▶ **Problem requirements**
Answer these questions from the zenodo_get project description below.
1. Which version of Python does zenodo-get require at minimum?
2. Where is the code hosted?
3. Which command queries the command line options after the traditional pip installation?

Skip to main content

Zenodo_get - a downloader for Zenodo records

Project description

zenodo_get: a downloader for Zenodo records

AppVeyor:Build status CircleCI:Build status

Coveralls:Coverage Status Codecov:codecov

This is a Python3 tool that can mass-download files from Zenodo records.

pyversion PyPI - License DOI

Source code

The code is hosted at Github.

Installation

It is recommended to use uv for managing Python environments and installing this package. zenodo-get requires Python 3.10 or newer.

  1. The most simple way is to use it as a tool, no installation is needed:

    uv tool run zenodo_get RECORD_ID_OR_DOI
    
  2. Install uv (if you haven't already):

    # On macOS and Linux
    curl -LsSf https://astral.sh/uv/install.sh | sh
    # On Windows
    powershell -c "irm https://astral.sh/uv/install.ps1 | iex"
    
  3. Create a virtual environment and install zenodo-get:

    • From PyPI:
      uv venv
      uv pip install zenodo-get
      source .venv/bin/activate # Or .venv\Scripts\activate on Windows
      
    • Or from a local source checkout:
      uv venv
      uv pip install .
      source .venv/bin/activate # Or .venv\Scripts\activate on Windows
      

Traditional pip installation is also supported:

pip install zenodo-get # Ensure pip is for Python 3.10+

Afterwards, you can query the command line options:

zenodo_get -h

but the default settings should work for most use cases:

zenodo_get RECORD_ID_OR_DOI

Running with uv run

As stated above, the most simple way is to use uv tool run or uvx. If you don't use these, but you use uv: Once your project is set up with uv (either by installing dependencies via uv pip install . or by just having the pyproject.toml present), you can use uv run to execute the zenodo_get command directly without needing to activate the virtual environment in your current shell:

# Example: Show help message
uv run zenodo_get --help

# Example: Download a record (replace YOUR_RECORD_ID)

▶ **Collected material**
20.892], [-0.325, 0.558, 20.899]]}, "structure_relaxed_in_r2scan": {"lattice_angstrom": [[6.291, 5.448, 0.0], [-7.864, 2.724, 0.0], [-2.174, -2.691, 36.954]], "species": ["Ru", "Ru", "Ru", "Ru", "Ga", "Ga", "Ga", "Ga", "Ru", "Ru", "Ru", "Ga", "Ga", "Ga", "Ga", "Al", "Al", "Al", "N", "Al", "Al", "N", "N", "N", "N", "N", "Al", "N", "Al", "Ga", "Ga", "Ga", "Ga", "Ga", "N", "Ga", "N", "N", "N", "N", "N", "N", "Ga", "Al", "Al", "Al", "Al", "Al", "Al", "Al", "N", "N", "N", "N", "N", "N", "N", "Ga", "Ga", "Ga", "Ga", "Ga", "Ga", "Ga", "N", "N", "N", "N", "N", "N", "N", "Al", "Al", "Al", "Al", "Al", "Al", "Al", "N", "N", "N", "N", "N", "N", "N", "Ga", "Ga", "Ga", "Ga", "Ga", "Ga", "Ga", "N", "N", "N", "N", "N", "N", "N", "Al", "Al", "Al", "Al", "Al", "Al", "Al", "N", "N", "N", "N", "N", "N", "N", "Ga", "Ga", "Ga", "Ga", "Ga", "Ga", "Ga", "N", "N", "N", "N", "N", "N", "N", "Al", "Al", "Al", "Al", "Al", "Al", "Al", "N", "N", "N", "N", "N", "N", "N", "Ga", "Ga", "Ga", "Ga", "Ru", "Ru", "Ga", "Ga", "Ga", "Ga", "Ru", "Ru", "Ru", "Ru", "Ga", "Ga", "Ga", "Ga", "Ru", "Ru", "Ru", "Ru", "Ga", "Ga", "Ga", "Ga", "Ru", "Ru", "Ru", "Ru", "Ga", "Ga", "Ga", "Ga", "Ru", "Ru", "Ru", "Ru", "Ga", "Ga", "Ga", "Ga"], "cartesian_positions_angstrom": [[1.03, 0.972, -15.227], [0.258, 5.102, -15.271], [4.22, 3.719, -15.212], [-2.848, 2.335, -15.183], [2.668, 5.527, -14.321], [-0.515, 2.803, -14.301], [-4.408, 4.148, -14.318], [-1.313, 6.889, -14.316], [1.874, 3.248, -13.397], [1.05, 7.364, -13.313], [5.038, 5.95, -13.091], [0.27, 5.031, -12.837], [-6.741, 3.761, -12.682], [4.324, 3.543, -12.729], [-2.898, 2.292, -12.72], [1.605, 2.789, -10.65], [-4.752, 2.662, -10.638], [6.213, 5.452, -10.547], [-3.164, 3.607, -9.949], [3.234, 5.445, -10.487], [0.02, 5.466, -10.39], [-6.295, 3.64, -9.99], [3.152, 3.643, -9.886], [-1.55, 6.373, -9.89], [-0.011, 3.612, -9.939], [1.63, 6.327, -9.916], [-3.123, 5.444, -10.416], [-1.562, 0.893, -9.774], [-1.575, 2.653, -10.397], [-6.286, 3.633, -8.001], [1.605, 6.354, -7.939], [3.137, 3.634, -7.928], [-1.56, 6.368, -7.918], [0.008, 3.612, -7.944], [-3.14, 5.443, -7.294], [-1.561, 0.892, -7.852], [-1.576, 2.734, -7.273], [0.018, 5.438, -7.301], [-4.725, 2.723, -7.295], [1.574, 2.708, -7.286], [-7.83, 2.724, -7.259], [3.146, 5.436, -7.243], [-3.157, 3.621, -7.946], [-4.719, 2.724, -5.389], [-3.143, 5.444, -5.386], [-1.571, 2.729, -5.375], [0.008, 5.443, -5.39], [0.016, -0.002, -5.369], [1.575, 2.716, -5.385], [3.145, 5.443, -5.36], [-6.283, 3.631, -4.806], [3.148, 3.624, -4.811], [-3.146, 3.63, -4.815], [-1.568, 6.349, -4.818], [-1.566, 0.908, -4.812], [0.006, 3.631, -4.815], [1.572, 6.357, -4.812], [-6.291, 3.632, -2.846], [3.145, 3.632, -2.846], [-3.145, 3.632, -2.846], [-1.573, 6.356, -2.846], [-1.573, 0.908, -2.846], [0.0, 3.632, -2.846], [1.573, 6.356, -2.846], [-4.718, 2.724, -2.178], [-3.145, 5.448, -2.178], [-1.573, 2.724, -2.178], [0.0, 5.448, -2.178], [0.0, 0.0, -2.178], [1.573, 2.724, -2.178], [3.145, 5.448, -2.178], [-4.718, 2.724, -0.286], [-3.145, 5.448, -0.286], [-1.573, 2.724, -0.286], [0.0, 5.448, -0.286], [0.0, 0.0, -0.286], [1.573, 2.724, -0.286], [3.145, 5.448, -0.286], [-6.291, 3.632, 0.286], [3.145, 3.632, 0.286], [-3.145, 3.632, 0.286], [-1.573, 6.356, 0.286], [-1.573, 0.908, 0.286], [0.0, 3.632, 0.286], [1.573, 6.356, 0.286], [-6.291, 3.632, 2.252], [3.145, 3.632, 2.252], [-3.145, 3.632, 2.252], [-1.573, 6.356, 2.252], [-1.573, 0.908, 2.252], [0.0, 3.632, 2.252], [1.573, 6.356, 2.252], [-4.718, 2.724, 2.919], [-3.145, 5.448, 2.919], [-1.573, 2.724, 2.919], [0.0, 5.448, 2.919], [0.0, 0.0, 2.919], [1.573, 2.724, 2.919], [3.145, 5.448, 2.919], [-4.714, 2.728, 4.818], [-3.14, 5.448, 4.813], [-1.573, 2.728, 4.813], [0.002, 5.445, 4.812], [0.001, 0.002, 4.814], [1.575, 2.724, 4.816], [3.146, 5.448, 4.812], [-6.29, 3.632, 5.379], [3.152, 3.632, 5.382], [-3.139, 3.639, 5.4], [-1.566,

▶ **Completed exercise**
1. It requires Python 3.10 or newer.
2. The code is hosted at Github.
3. The command is zenodo_get -h.